Butternut squash is a pear-shaped winter squash related to pumpkins, cucumbers and melons. This squash has a hard, yellow-tan skin and yellow orange to dark orange flesh. Boiled butternut squash has a subtle nutty and sweet flavor, and offers you a wealth of vitamins, minerals, riboflavin and iron, notes "Bon Appetit" magazine. You can eat boiled butternut squash as is or use it in soups, risotto dishes or pasta fillings.
Select a butternut squash that feels hefty and has unbruised, matte skin. A glossy skin means that the squash wasn't allowed to ripen long enough, and it won't taste as sweet as mature butternut squash.
Rinse and peel your butternut squash. The tough skin requires a high-quality potato peeler. If your peeler isn't up for the job, carefully slice off the skin with a sharp paring knife.
Slice off the neck and stem with a chef's knife. Lay the squash on a cutting board and cut it lengthwise. Scoop out the seeds and stringy fibers with a spoon. Cut the squash into 1-inch chunks.
Boil water in a pot. Carefully add the chunks of butternut squash, cover the pot with a lid and boil for 10 to 15 minutes. Your squash should be tender but still slightly firm.

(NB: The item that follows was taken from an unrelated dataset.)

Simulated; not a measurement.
{"material": "PdSn₂ with Sb on 3 of 16 Sn sites", "family": "alloyed compounds of solder joints and wire bonds", "design": {"compound": "PdSn2", "pad_additive": "none", "pad_percent": 10, "solder_additive": "Sb", "solder_percent": 20}, "formula": "Pd8Sn13Sb3", "started_from": "a measured structure of the plain compound (Solid State Sciences 6, 147, 2004; Crystallography Open Database 1536200)", "space_group_of_that_start": "I4_1/acd", "method": "r²SCAN, at 0 K, with the cell and atoms relaxed and without spin–orbit coupling", "check_against_measurements": {"summary": "For plain compounds the change of volume passed its check against diffraction, where differences between two missed by 1.6 percentage points (root mean square, 106 crystals), or 2.1 for those of Fe and Co (19). So did an additive's effect on it in alloys without Fe or Co, missing by 0.8 in 10 series. The heat was compared with calorimetry on 52 crystals, and on 11 additions, whose effects it missed by 3.7 kJ for each mole of atoms, against a bar of 2.5, and the energy above rivals is unchecked.", "properties": {"change of volume": {"bar": "missed, with an error in an additive's effect of 1.01 percentage points in alloys with Fe or Co, the only ones that missed, against a bar of 1 and 1.7 for predicting no change", "least_change_taken_as_resolved": "2.2 percentage points"}, "heat of reaction": {"bar": "missed, with an error in a change of 11 kJ for each mole of atoms, against a bar of 8 and 27 for predicting no change", "least_change_taken_as_resolved": "11.1 kJ/mol of atoms"}}}, "warnings": "The compound is in the lowest of the ordered structures that were tried, which isn't always the one that is known, and it may form only when hot or under pressure. Most measured compounds of Cu, Ni, Fe and Co give out more heat than is calculated, so a positive heat needn't mean that one doesn't form. The rivals are the elements and a list of binary compounds, calculated in the same way, with no solid solutions or ternary compounds. Phonons aren't tested.", "volume_change_on_forming_from_the_solid_elements_percent": -7.21, "heat_of_formation_kJ_per_mole_of_atoms": -35.85, "energy_above_its_rivals_kJ_per_mole_of_atoms": 3.34, "rivals_lowest_mixture_by_shares_of_the_atoms": {"PdSb2": 0.188, "PdSn2": 0.812}, "largest_move_of_an_atom_on_relaxing_angstrom": 0.04, "largest_strain_of_the_cells_shape_percent": 0.2, "passes_the_test_of_stability": true, "test_of_stability": "On relaxing, no atom moves by over 0.6 Å and the cell's shape strains by at most 12%. The crystal also lies at most 5 kJ for each mole of atoms above its rivals, or, if the compound without additives already lies above its own rivals, at most 5 kJ more than that.", "volume_cubic_angstrom_per_atom": 22.135, "density_g_per_cm3": 8.627, "structure_before_relaxing": {"cell_angstrom": [[12.787, -3.2932, 0.0], [12.787, 3.2932, 0.0], [-1.6963, 0.0, 6.3643]], "symbols": ["Pd", "Pd", "Pd", "Pd", "Pd", "Pd", "Pd", "Pd", "Sb", "Sn", "Sb", "Sn", "Sb", "Sn", "Sn", "Sn", "Sn", "Sn", "Sn", "Sn", "Sn", "Sn", "Sn", "Sn"], "fractional_positions": [[0.1917, 0.4417, 0.0667], [0.0583, 0.3083, 0.4333], [0.9417, 0.1917, 0.3167], [0.3083, 0.5583, 0.1833], [0.5583, 0.8083, 0.9333], [0.6917, 0.9417, 0.5667], [0.8083, 0.0583, 0.6833], [0.4417, 0.6917, 0.8167], [0.875, 0.625, 0.2474], [0.375, 0.125, 0.2526], [0.1224, 0.8776, 0.5], [0.1276, 0.8724, 0.0], [0.375, 0.125, 0.7526], [0.875, 0.625, 0.7474], [0.6276, 0.3724, 0.0], [0.6224, 0.3776, 0.5], [0.1578, 0.0922, 0.0328], [0.0922, 0.6578, 0.4672], [0.9078, 0.8422, 0.9672], [0.3422, 0.9078, 0.5328], [0.8422, 0.4078, 0.7172], [0.4078, 0.3422, 0.7828], [0.5922, 0.1578, 0.2828], [0.6578, 0.5922, 0.2172]]}, "structure_after_relaxing": {"cell_angstrom": [[12.7708, -3.2819, -0.0189], [12.7708, 3.2819, -0.0189], [-1.7036, -0.0, 6.3399]], "symbols": ["Pd", "Pd", "Pd", "Pd", "Pd", "Pd", "Pd", "Pd", "Sb", "Sn", "Sb", "Sn", "Sb", "Sn", "Sn", "Sn", "Sn", "Sn", "Sn", "Sn", "Sn", "Sn", "Sn", "Sn"], "fractional_positions": [[0.19281, 0.44287, 0.06928], [0.05913, 0.30783, 0.43301], [0.94076, 0.19396, 0.31736], [0.30754, 0.56005, 0.18316], [0.55713, 0.80719, 0.93072], [0.69217, 0.94087, 0.56699], [0.80604, 0.05924, 0.68264], [0.43995, 0.69246, 0.81684], [0.87539, 0.62411, 0.25322], [0.37544, 0.12464, 0.24642], [0.12786, 0.87214, 0.5], [0.12185, 0.87815, -0.0], [0.37589, 0.12461, 0.74678], [0.87536, 0.62456, 0.75358], [0.62357, 0.37643, -0.0], [0.62756, 0.37244, 0.5], [0.15736, 0.09227, 0.03301], [0.09243, 0.65707, 0.46824], [0.90773, 0.84264, 0.96699], [0.34293, 0.90757, 0.53176], [0.8409, 0.40844, 0.71678], [0.41057, 0.34193, 0.78672], [0.59156, 0.1591, 0.28322], [0.65807, 0.58943, 0.21328]]}, "additives_sites": "One ordered arrangement, the lowest that the learned potential PET-MAD found on relaxing candidates. It also gave the starting volume.", "unused_percentage": "Where the design's additive is \"none\", nothing is added, and the percentage beside it has no effect.", "run_times": ["search of arrangements with the learned potential PET-MAD (24 atoms): 59 s on 16 vCPUs (AMD EPYC).", "r²SCAN relaxation of the cell, 2 runs (24 atoms): 337 to 806 s each on 16 vCPUs (Intel Xeon).", "r²SCAN bands in the DFT code (24 atoms): 142 s on 16 vCPUs (Intel Xeon)."]}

Remove the pot from your stove. Carefully pour the butternut squash into a colander or strainer to drain off the excess water. Place the drained squash in a container and let it cool if you'll be using it in other dishes. You can also mash the squash and eat it like mashed potatoes. TheReluctantGourmet.com suggests spicing up boiled butternut squash with cinnamon, brown sugar, allspice or turmeric.